I think arch/$(ARCH)/dts dicretory is a better location to store both *.dts and *.dtsi files.
For example, before this commit, board/xilinx/dts directory had both MicroBlaze dts (microblaze-generic.dts) and ARM dts (zynq-*.dts), which are totally unrelated.
This commit moves *.dts to arch/$(ARCH)/dts/ directories, allowing us to describe nicely mutiple DTBs generation in the next commit.
What is the motivation for this? I worry that we might end up with a lot of files in one directory.
We have only 35 .dtsi and .dts for ARM. I think it will be OK at least until we have 500.
Linux v3.13 has 500 .dtsi and .dts files in arch/arm/boot/dts/ and they are still adding device trees to that directory.
Last I saw the plan, still, is to remove them from the kernel "someday". Hopefully when that happens we can also leverage what comes next.
I have no idea if they will keep going, or someone will scream and turn around.
Anyway, when Linux guys someday invents a nice idea to work arond increasing device trees, we can import it to U-Boot.
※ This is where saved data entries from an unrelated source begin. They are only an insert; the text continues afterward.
Task: estimate the r2SCAN+rVV10 result for Zr4Sb3 [I-43d].
Answer: energy of formation -0.81 eV per atom

Q: What does r2SCAN+rVV10 give for GaAs [#139]?
A: The volume is 19.6 Å³ per atom.
Experimentally, GaAs (F-43m) has a volume of 22.59 Å³/atom (diffraction).

Q: What does the study of doping limits (r2SCAN+rVV10, against HSE06's band edges) give for In₇Te₁₀ [#155]?
A: The n-type doping limit below the conduction-band bottom is 0.235 eV.

Task: estimate the r2SCAN result for Sr2CoRu3Si4 [P-4m2].
Answer: bulk modulus 83 GPa

Task: estimate the r2SCAN+rVV10 result for Li₁₅Mg₄Ge [#123].
Answer: shear modulus 11 GPa and Young's modulus 28 GPa

Task: estimate the r2SCAN+rVV10 result for Sc₄BSe₃ [#166] (remark: with most of the surface rearranged).
Answer: mean surface energy of the equilibrium shape 0.778 J/m², share of the equilibrium shape on its main form of face 80 %, flatness of the equilibrium shape 1, elongation of the equilibrium shape 1.28, sphericity of the equilibrium shape 0.84 and formation energy of a 5 nm particle -1.347 eV per atom

Task: estimate the r2SCAN result for Y2Si3O3N4 [P21].
Answer: energy of formation -2.36 eV per atom

Task: estimate the r2SCAN+U result for Cu₉Co₃B₈O₂₄ [#1].
Answer: largest atomic moment 2.63 μB, magnetisation 0.00 T and lead of parallel spins over the best other order -12 meV per magnetic atom

Task: estimate the r2SCAN+rVV10 result for the (100) surface of K2PdBr4 [P4/mmm].
Answer: surface energy 0.24 J/m²

Q: What does r2SCAN give for Sc₄HfSiN₄ [#166]?
A: The energy of formation is -1.82 eV per atom.

Q: What does HSE06 give for Ba₃MoN₄ [#61]?
A: The calculated least direct gap is 2.81 eV, the density is 5.44 g/cm³ and the energy above competing phases is -62 meV/atom.

Task: estimate the r2SCAN result for Ca2Ni3Ga5 [Ibam].
Answer: net moment 0.00 μB per atom

Task: estimate the r2SCAN+rVV10 result for cubic TaN (no spin).
Answer: calculated band gap 0.00 eV
In the lab, TaN (NaCl type, Fm-3m) shows a band gap of 0 eV (a metal, no gap).

Q: What does r2SCAN give for the lithium interstitial in Mg₆Zn₇ [#166] (remark: with one Zn atom pushed out of its site)?
A: The voltage for one added Li atom is -0.99 V and the volume that one added Li atom takes up is 29.1 Å³.

Task: estimate the r2SCAN+U result for MnVO4 [Cmcm].
Answer: density 3.92 g/cm³ and energy above competing phases 19 meV/atom

Task: estimate the r2SCAN result for Zr6CoAs2 [P-62m].
Answer: net moment 0.00 μB per atom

It should be easy for us because we already have a similar build system.
True.
One benefit of the current approach is that .dts files are split up by vendor. Even if we put the SoC .dtsi files in arch/arm, perhaps there is a benefit in leaving the board .dts files in board/<vendor>?
I don't like the idea to split up by vendor.
Now Xilinx has device trees both for ARM and Microblaze, resulting in totally unrelated device trees in one directory.
This, I think is backwards. Xilinx has (and Freescale and others are or will be joining them) a lot of things shared between them as IP blocks get reused from non-ARM to ARM CPUs. So there's a level of DT sharing for these blocks between the CPUs. The kernel is going to start having this problem as vendors start dropping their arm IP blocks into ARMv8 SoCs, and those would be in arch/arm64/. The question is, will people care enough about the duplication, or just live with it.